Nazi bunker complex in the town of Berchtesgaden southern bavaria where hitler lived
Nazi bunker complex in the town of Berchtesgaden southern bavaria where hitler lived
The Eagle’s Nest, perched high above the mountain, served as a meeting place for Hitler and SS officials, though he rarely utilized it due to his fear of heights. It’s situated above the snowline, and reaching it would require hiking a long trail buried under deep snow. I had a strong desire to make the trek, but time constraints prevented me from doing so.
In the summer months, when the snow melts, the road to the Eagle’s Nest opens up, making it accessible to tourists. There’s even a beer garden at the summit, where visitors can relax, admire the stunning views, and enjoy a beer in a location that once hosted discussions about world domination among Nazi officials.

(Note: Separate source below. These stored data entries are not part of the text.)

Simulation summary

Al$_4$Ir$_3$La$_2$Pd in P-4m2 / r²SCAN / volume-specific absorption cross-section σ$_{abs}$/V of a small sphere in H₂O (400–700 nm): 16 μm²/μm³ / volume-specific absorption cross-section σ$_{abs}$/V of a small sphere in H₂O (700–1350 nm): 6.1 μm²/μm³
B$_2$BaO$_6$Sc in R-3 / r²SCAN / J$_s$: 0.089 T / spin polarization at the Fermi level: -100 %
C$_2$CaNi in Amm2 / r²SCAN / bulk modulus divided by modulus of rigidity: 1.51 / speed of sound (longitudinal): 7.44 km/s / transverse sound velocity: 4.42 km/s / average speed of sound: 4.89 km/s / θ$_{Debye}$: 628 K / minimum phonon thermal conductivity: 1.7 W/m-K
AlCa$_3$N$_3$ in P2$_1$/c / GW (G₀W₀@r2SCAN) / calculated lowest direct bandgap: 4.06 eV / quasiparticle weight at the valence band maximum: 0.75 / quasiparticle weight at the conduction band minimum: 0.81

Formula & Symmetry & Functional & Density of states within about 0.2 eV of the Fermi energy [states/eV per atom] \\
\hline
Y$_{4}$MoAl$_{3}$ & I4/mmm & OFR2 & 0.680 \\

| Formula | Space group | Method | Mean atomic volume [Å^3/atom] | measured |
|---|---|---|---|---|
| Ag5Ta4O12 | F-43m | r²SCAN | 13.6 | - |
| Zn2InGaAs2Te2 | Pm | r²SCAN+rVV10 | 26.6 | - |
| Zr3Ta8C7 | P-3m1 | r²SCAN | 13.6 | - |
| orthorhombic Ca$_3$Pd$_{15}$Ag$_2$ | Cmmm, No. 65 | r²SCAN | 16.4 | - |
| orthorhombic MgNiIr$_5$CdB$_2$ | Cmmm, No. 65 | r²SCAN+U | 13.0 | - |
| trigonal Sc$_2$RhTe$_6$ | P$\bar{3}$1m, No. 162 | rev-vdW-DF2 | 28.1 | - |
| hexagonal Zr$_5$Sn$_3$O | P6$_3$/mcm, No. 193 | r²SCAN | 19.8 | - |
| Cu1 Pr1 S2 | P2_1/c | r²SCAN | 20.3 | volume = 20.10 Å³/atom (diffraction) |
| half-Heusler MgPdSb | - | r²SCAN | 20.8 | - |
| tetragonal Gd$_2$Si$_2$O$_7$ | P4$_1$2$_1$2, No. 92 | r²SCAN | 12.6 | Gd2Si2O7 (P-1): volume = 12.29 Å³/atom (diffraction) |
| triclinic Co$_8$Se$_3$S$_{13}$ | P1, No. 1 | r²SCAN | 14.6 | - |
| chalcopyrite CdGeAs$_2$ | - | r²SCAN | 25.3 | - |
| NiBeP | F-43m | r²SCAN | 11.5 | - |
| hexagonal CrAs | P6$_3$/mmc, No. 194 | r²SCAN | 16.7 | CrAs (Pnma): volume = 15.57 Å³/atom (diffraction) |
| trigonal Ra$_2$Pt | P$\bar{3}$m1, No. 164 | r²SCAN+rVV10 | 47.6 | - |
| monoclinic Li$_3$In$_3$SiTe$_4$Se$_4$ | Pc, No. 7 | r²SCAN+rVV10 | 29.7 | - |
| rhombohedral GeNb$_4$Se$_8$ | R3m, No. 160 | r²SCAN+rVV10 | 22.2 | - |
| tetragonal Pb$_2$ZrTiO$_6$ | I4mm, No. 107 | r²SCAN | 13.6 | - |
| K2LiAg3Sb2S8 | P-4 | r²SCAN | 25.1 | - |
| tetragonal AcRu$_2$Ge$_2$ | I4/mmm, No. 139 | r²SCAN | 19.8 | - |
| monoclinic BiGaF$_8$ | C2/m, No. 12 | HSE06+D3 | 13.8 | - |
| orthorhombic AgCu$_2$TaTe$_2$S$_2$ | Cmm2, No. 35 | r²SCAN | 25.8 | - |
| YCu31O48 | R3 | r²SCAN+U | 9.7 | - |
| rhombohedral LaGaO$_3$ | - | r²SCAN+U | 11.8 | volume = 11.91 Å³/atom (diffraction) |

cleavage of SiICH2CHCH2* into CH2CHCH2* and SiI* on IrSi(011) terminated by Si (axis convention b < a < c) by harmonic transition-state theory on rev-vdW-DF2 (remark: this method missed its lab check on barriers) -> decadic logarithm of the forward rate coefficient in s⁻¹ at 200 °C 3.3, decadic logarithm of the forward rate coefficient in s⁻¹ at 300 °C 5.2, decadic logarithm of the forward rate coefficient in s⁻¹ at 400 °C 6.4
SiF3I(ads) → SiF3(ads) + I(ads) on Si-terminated RhSi(011) (MnP type, axes b < a < c) by RPBE//rev-vdW-DF2 (remark: not checked against measurements) -> ΔEr (each adsorbed species calculated separately) -0.92 eV
Co solute at the Σ13(320)[001] symmetric tilt grain boundary of fcc Cu, number of solute atoms per unit GB area = 1.45 nm⁻² by r2SCAN (remark: this method missed its lab check; the solute's site lies off the boundary plane) -> strongest-binding-site segregation energy, relative to the most stable site in bulk Cu (negative if bound) -0.01 eV
gas-phase dissociative electron attachment e⁻ + n-C4F9 → CF3CF2CF2CF⁻ + F, parent molecule: nonafluorobutyl radical by PBE0-D3(BJ)//ωB97X-D3(BJ) (remark: not checked against measurements) -> thermochemical threshold at 0 K 2.76 eV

DFT results

tetragonal PdPt₆Fe [P4/mmm]; r2SCAN-L; magnetic moment per atom: 0.60 μ_B/atom
rhombohedral Al₃B₂P₃As₂ [R3m]; DFT-r2SCAN (remark: doubtful); conduction-band effective mass: 0.38 m_e
orthorhombic Ru₄Nb₄CN₃ [Pmm2]; r2SCAN+rVV10; N(E) within ~0.4 eV of E_F: 0.592 states/eV per atom; relative energy E_rel (reference: I4mm ordering): -3.427 meV atom⁻¹
orthorhombic SnMg₃Ag₂Zr₂ [Fmmm]; HISS; theoretical band-gap energy: 0.00 eV
orthorhombic Y₄AsSb₂Se [Imma], Imma-type order, 62% pairs of dissimilar atoms; PET-OMat-S (machine-learned potential); G_H: 39.23 GPa; polycrystalline Young's modulus (Hill): 98.01 GPa; Γ-point frequency of the computational cell's topmost phonon branch: 194.1 cm⁻¹; relative energy E_rel (reference: P2/m ordering): 19.78 meV atom⁻¹; Poisson's ratio from the Hill-averaged bulk and shear moduli: 0.249; longitudinal wave speed c_L in a polycrystal: 4.519 km/s
trigonal Hf₂ZrSe₆ [P-31m]; HSE06+D3(BJ); theoretical minimum vertical band gap: 1.978 eV
trigonal Sc₄Sb₂GeP [P-3m1]; DFT-PBEsol (remark: without LO-TO splitting); ω_max(Γ): 314 cm⁻¹
rhombohedral Mn₃TaHf₂ [R-3m]; optB86b-vdW; magnetic moment per atom: 0.31 μ_B/atom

Q: What does DFT-PBEsol give for AuCd5Ga4 (R-3m) (on the lattice of AuZn5Ga4)?
A: The average DOS within approximately ±0.2 eV of the Fermi level is 0.289 states/eV per atom.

At the r²SCAN level, LaLuCu₂O₆ [R32, No. 155] (remark: doubtful: the cell and its end members may not have kept one structure) shows an energy of mixing ΔE_mix (reference states: LaCuO₃ and LuCuO₃, both in space group R-3c) of 17.39 meV/atom.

DFT-r2SCAN predicts that the ordered In0.5Ga0.5Te(11-20) surface in R-3m (8.6 Å film) has an ionization energy of 5.21 eV. revPBE gives an ultrathin sheet of CdI2-type HfSe2 (3 layers) an ionization energy of 5.49 eV. AM05 gives ordered Zr0.5Ti0.5Re2 in P63mc (remark: doubtful: it includes the strain energy of another functional's geometry) an energy of formation of -0.25 eV/atom. PET-OMAD-S (machine-learned potential) predicts that zirconium at the titanium position (Zr_{Ti}) in Si1 Ti1 in Cmmm (1 in 16) has a substitution energy of 0.17 eV. DFT-PBEsol predicts that the hexagonal close-packed Ag(11-20) surface (4.3 Å film) has a mean distance to the nearest neighbour of 2.771 Å, a distance between the film's outermost nuclei of 2.748 Å and a shortest distance between two atoms of 2.748 Å. modified Tersoff (force field) predicts that the neutral vacancy (V_{Si}) in BC8 Si (32-atom cell, from the pure elements) has a defect formation energy of 1.52 eV. As measured, Si (Fd-3m) has a vacancy formation energy of 3.6 eV (error 0.5 eV). DFT-PBEsol gives a neutral copper vacancy (V_{Cu}) in Cu1 O1 in P42/mmc (32-atom cell) a mean outward shift of the defect site's first shell of neighbours of 0.178 Å and a largest shift of a host atom of 0.182 Å. PBE+D3(BJ) predicts that ordered W0.5Mo0.5O2 in P-6m2 has a lattice constant a of 2.823 Å and a lattice constant c of 9.998 Å. PBE0@PBE gives the Al1 B1 N2(100) surface in Pmn21 (4.2 Å film) an electron affinity of 2.24 eV. DFT-PBE gives Ga2 Pt1 in I4/mmm (under -0.8% of biaxial strain in the (001) plane) a density of states within about 0.4 eV of the Fermi level of 0.408 states/eV per atom. DFT-PBEsol predicts that the (010) surface of Zr3MoC4 in C2/m (8.1 Å film) has a density of states within about 0.2 eV of the Fermi level of 0.338 states/eV per atom. r2SCAN+rVV10 predicts that bromine at the tellurium position (Br_{Te}) in ordered WS1.5Te0.5 in Pmn21 (1 in 4) has a calculated widest gap near the Fermi level of 0.572 eV and a calculated gap between filled and empty levels of 0.000 eV. MACE-MPA-0 (machine-learned potential) predicts that a neutral Mo-on-Hf antisite (site 1 of 2) in Hf3MoC4 in R-3m (32-atom cell, from the pure elements) has a defect formation energy of 2.34 eV. WC predicts that a neutral indium vacancy (V_{In}) in Al1 In1 O3 in R32 (40-atom cell, from the pure elements) (remark: doubtful: it includes the strain energy of another functional's geometry) has a defect formation energy of 7.29 eV. DFT-r2SCAN predicts that Mo3Sb7 in Im-3m has a lattice constant a of 9.620 Å. In the lab, it shows a = 9.569 Å (cubic Ir3Ge7-type, 300 K, powder X-ray diffraction). DFT-PBEsol predicts that rock salt HfN has a density of states within about 0.4 eV of the Fermi level of 0.288 states/eV per atom.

According to r2SCAN+D3(BJ)+SOC, Ir3PdCa6Sr4 (P1) (remark: doubtful: it includes the strain energy of another functional's geometry) has an excess enthalpy over a mechanical mixture of C2/m Sr2Ca3Ir2 and C2/m Sr2Ca3Pd2 of -8.307 meV atom⁻¹.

First-principles data

Task: estimate the DFT (PBEsol) result for a neutral Sn vacancy in Heusler LiAg2Sn (Fm-3m) (32-atom cell) (remark: doubtful).
Answer: density of electronic states g(E) within roughly 0.4 eV on either side of the Fermi level 0.284 states/eV per atom

Q: What does DFT (PBE) give for a (110)-oriented chalcopyrite ZnSnP2 surface (I-42d, no. 122) (thickness t = 4.0 Å)?
A: The calculated smallest direct gap is 1.490 eV.
As measured, ZnSnP2 (chalcopyrite, I-42d) has a band gap of 1.45 eV (300 K, direct, undoped).

Task: estimate the DFT (PBE) result for a neutral Ga-on-P antisite (next to 3 Ga and 1 In) in InGaP2 (Pmn21) (under -2.25% of biaxial strain in the (001) plane, 32-atom cell) (remark: doubtful).
Answer: total magnetic moment per cell 0.169 μ_B and largest atomic spin magnetic moment 0.015 μ_B

Task: estimate the DFT (PBEsol) result for trigonal Ge1 Si2 Sn1 (P3m1, no. 156).
Answer: atomic volume 24.1 Å³/atom

Task: estimate the TPSS result for the neutral Se self-interstitial in rocksalt SrSe (supercell of 32 atoms).
Answer: calculated largest E_g near the Fermi energy 2.053 eV and calculated highest occupied to lowest unoccupied eigenvalue gap 2.053 eV
In the lab, undoped SrSe (Fm-3m) shows a band gap of 3.81 eV (single crystal, optical spectra).

Q: What does r2SCAN+D3(BJ) give for ScGaN2 (P3m1)?
A: The elastic constant C33 is 208.2 GPa, the elastic constant C44 is 58.07 GPa, the Poisson's ratio from the Hill-averaged bulk and shear moduli is 0.332, the polycrystalline P-wave velocity is 7.301 km/s, the polycrystalline shear wave velocity is 3.663 km/s and the Θ_D (elastic) is 523.5 K.

Task: estimate the RPBE result for a (001)-oriented orthorhombic Co1 Ni2 Si6 surface (Immm, no. 71) (thickness t = 11.3 Å).
Answer: vacuum work function 4.64 eV

Q: What does MS2 give for KNbS3 (R3m)?
A: The hole effective mass m_h* harmonically averaged over directions is 0.696 m_e.

Task: estimate the DFT (PBEsol) result for a (11-20)-oriented hexagonal As2 Au1 Ba2 Pt1 surface (P-6m2, no. 187) (thickness t = 8.8 Å).
Answer: density of electronic states g(E) within roughly 0.2 eV on either side of the Fermi level 0.589 states/eV per atom

Q: What does DFT-LDA give for a (11-20)-oriented rhombohedral Al2 As5 Ga2 In1 surface (R3m, no. 160) (thickness t = 4.1 Å) (remark: doubtful: it includes the strain energy of another functional's geometry)?
A: The surface energy σ is 0.65 J/m².

Task: estimate the DFT-LDA result for the (11-20) surface of Zn4S3Se (P3m1) (3.8 Å film).
Answer: average nearest-neighbor distance 2.233 Å, slab thickness d between the centres of the outermost atoms 2.519 Å and shortest interatomic contact 2.215 Å

Q: What does DFT (PBE) give for the (010) surface of Zn4SSeTe2 (Cm) (8.3 Å film)?
A: The CBM depth below vacuum is 3.63 eV.

Q: What does r2SCAN meta-GGA give for O replacing N (site 3 of 5) in monoclinic Ga6 N5 P1 (Cm, no. 8) (1 of 10 replaced)?
A: The calculated highest occupied to lowest unoccupied eigenvalue gap is 0.000 eV.

Task: estimate the DFT (PBE) result for a (11-20)-oriented trigonal Bi2 Mg2 Sr1 surface (P-3m1, no. 164) (thickness t = 4.8 Å).
Answer: surface energy σ 0.44 J/m²

Q: What does MACE-MPA-0 (machine-learned potential) give for a neutral Ni-on-Co antisite in CoPtNi (P3m1) (27-atom cell, from the pure elements)?
A: The defect formation energy is 0.00 eV.

Task: estimate the DFT (PBE) result for a (010)-oriented orthorhombic C1 N4 Ti5 surface (Immm, no. 71) (thickness t = 4.3 Å).
Answer: average nearest-neighbor distance 2.060 Å, slab thickness d between the centres of the outermost atoms 2.324 Å and shortest interatomic contact 2.038 Å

It’s a striking juxtaposition of history and leisure that highlights the complexities of the site.
Kehlsteinhaus-Eagles nest where Hiteler and some of the nazi officials would meet on a Mountain top
Near Death Experience Driving on the Autobahn
On our way to Munich, we were driving in the middle lane, which is my preferred spot on the Autobahn. This way, I could avoid the fast lane, where sleek German BMWs zip by at 200 mph, and the slow lane, where Eastern European trucks lumber along at a mere 50 mph.
As we rounded a bend downhill, a truck unexpectedly veered into our lane to avoid a car that had stalled in the slow lane. Like much of the Autobahn, there was no shoulder to safely pull over. I had to slam on the brakes to avoid rear-ending the truck and swerved into the slow lane. Just as I managed to regain control, I realized we were now stopped on a blind bend. I watched in horror through the rearview mirror as cars and trucks barreled down, slamming on their brakes in a desperate attempt to avoid us. Fear gripped me—I thought for sure someone would crash into us. I made the split-second decision to gun it into the fast lane from a complete stop, maneuvering around the truck. It was terrifying, but I barely pulled it off without incident.
After that heart-pounding experience, we spent our last night in Munich near the airport. We made sure to unwind by visiting a beer garden, treating ourselves to some well-deserved giant beers, pretzels, and hefty chunks of meat. It was the perfect way to cap off our incredible trip.